It is a good thing that LHO didn't work this out....he is looking at solid clubs, I assume...so should have known that the double was a gift from the heavens....

 

Typical layout: Jxxx x  Qx AKQJxx opposite Qx AKQx AKJ10x xx

 

So here, a spade seems clear.

 

Two wrongs can make a right, it seems. The double of 6N eliminates the chance of beating the contract, while the runout to 7 clues us in to the correct lead.....which is the suit that one would expect to lead were the contract 6N undoubled.....no way one is leading one of declarer's suits on this auction, and declarer will usually, on this type of auction, need to attack clubs anyway, leaving only the spade suit.

 

BTW, a layout consistent with the double of 6N being 'correct' would be something like AKxx x Qx KJ10xxx opposite Qx AKQx AKJ10x xx.

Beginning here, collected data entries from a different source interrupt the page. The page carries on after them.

Computed values

[PBEsol+SOC] PbSnCdSe3 [I4mm], on the lattice of PbSnZnSe3: electronic density of states near the Fermi level (within about 0.2 eV) = 0.085 states/eV per atom
[SOGGA11] Cu₄ZnAl [P-1]: electronic density of states near the Fermi level (within about 0.2 eV) = 0.271 states/eV per atom
[r2SCAN meta-GGA] BaZnS₂O₈ [P-3]: calculated E_gap = 6.09 eV
[r2SCAN+D3(BJ)] TaPCl [Cm], -2% biaxial strain parallel to (001): electronic density of states near the Fermi level (within about 0.2 eV) = 0.328 states/eV per atom, strain-induced change in total energy = 7.218 meV/atom, avg. in-plane stress (+ = tension) = -2.659 GPa
[DFT (PBEsol)] In₃GaAl₂As₆ [Cm], +2.4% biaxial strain parallel to (001): strong optical absorption onset E_onset at 10 μm⁻¹ = 1.605 eV, R(589 nm) = 42.95 %, RI at 589 nm = 4.123, 589 nm extinction coefficient = 1.631, RI at 193 nm = 0.948, 193 nm extinction coefficient = 2.365
[vdW-DF2] PtCuGaMg [F-43m]: electronic density of states near the Fermi level (within about 0.2 eV) = 0.294 states/eV per atom, Fermi-surface average of vF = 10.89 10⁵ m/s
[rVV10] TaCoTe5 [Cmcm]: V/N = 27.2 A^3/atom
[r2SCAN+rVV10] La₃PdNi₂ [P4/mmm]: V/N = 22.5 A^3/atom
[HSE06 hybrid DFT] Co₄Ga₃Pb [R-3m]: calculated E_gap = 0.00 eV
[SevenNet-0 (machine-learned potential)] Pt₈Al [I4/mmm]: V/N = 15.5 A^3/atom
[MACE-MPA-0 (machine-learned potential)] CuAl5 [P-3m1]: elastic stiffness constant C44 = 30.96 GPa, ν (Hill average) = 0.352, longitudinal wave velocity of the polycrystalline aggregate = 5.935 km s⁻¹, speed of sound (shear waves, polycrystal) = 2.837 km s⁻¹, ΘD (elastic) = 380.1 K
[r2SCAN meta-GGA] tricopper antimonide [P6₃/mmc]: theoretical density = 8.873 g/cm3, nearest-neighbor distance averaged over all atoms = 2.614 Å, a-axis lattice constant = 5.668 Å, unit cell dimension c = 4.203 Å, mean distance d_avg of the 12 nearest atoms from the Sb site = 2.800 Å
[rev-vdW-DF2] AgAuS [Ima2]: V/N = 22.6 A^3/atom
[PBE0] KHBr₂ [I4/mcm]: calculated E_gap = 6.16 eV
[DFT (PBEsol)] LaNiO₂ [P4/mmm], +1.6% [001] uniaxial strain: electronic density of states near the Fermi level (within about 0.2 eV) = 0.317 states/eV per atom, Fermi-surface average of vF = 4.889 10⁵ m/s, spin polarisation near the Fermi level = -9.85 %, maximum site-projected spin moment = 0.135 μ_B
[DFT (PBEsol)] Sr₂IrZn [P2₁/m]: electronic density of states near the Fermi level (within about 0.2 eV) = 0.396 states/eV per atom
[HSE06 hybrid DFT] Sr₂Zn₇Al [P-4m2]: ΔHf = -0.20 eV atom⁻¹
[DFT (PBEsol)] AgCuAuI₂Br₂ [C2]: electronic density of states near the Fermi level (within about 0.4 eV) = 0.737 states/eV per atom
[r2SCAN meta-GGA] Ru2PtPdNi4 [Pmm2]: a-axis lattice constant = 3.682 Å, lattice constant b = 3.745 Å, unit cell dimension c = 7.256 Å, theoretical density = 12.26 g/cm3, nearest-neighbor distance averaged over all atoms = 2.536 Å, smallest first-neighbour distance of nickel = 2.483 Å
[MACE-MPA-0+D3(BJ) (machine-learned potential)] SrZnTi₂N₄ [P4mm]: ΔHf = -1.07 eV atom⁻¹
[SevenNet-l3i5 (machine-learned potential)] Sc₄As₃S [Cmmm] (remark: without LO-TO splitting): highest Γ-point phonon frequency = 239 cm-1
[DFT (PBEsol)] CoPtNi₂Si₅ [Imm2]: ΔHf = -0.45 eV atom⁻¹
[DFT (PBEsol)] MnFe₃N₄ [Amm2]: V/N = 9.2 A^3/atom
[rev-vdW-DF2] Nb2Sn3S6Se4 [P3m1]: ΔHf = -0.63 eV atom⁻¹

The double of 6N said he was on lead against that with an AK <_<

 

I led a spade, in fact it didn't matter.

 

Dummy was AKQ, AK93, QJT86, K

 

Declarer had J542, Q72, VOID, AQJ863

 

Partner has 876, JT4, AK4, T742

 

What I said to partner was that even if 7 was losing a diamond, there was every chance that I'd find the wrong lead and the diamond would go west on dummy's hearts. I had a much smaller objection to the double if partner would have been on lead against the likely running place.

 

Anyway the double turned +100 into -2330.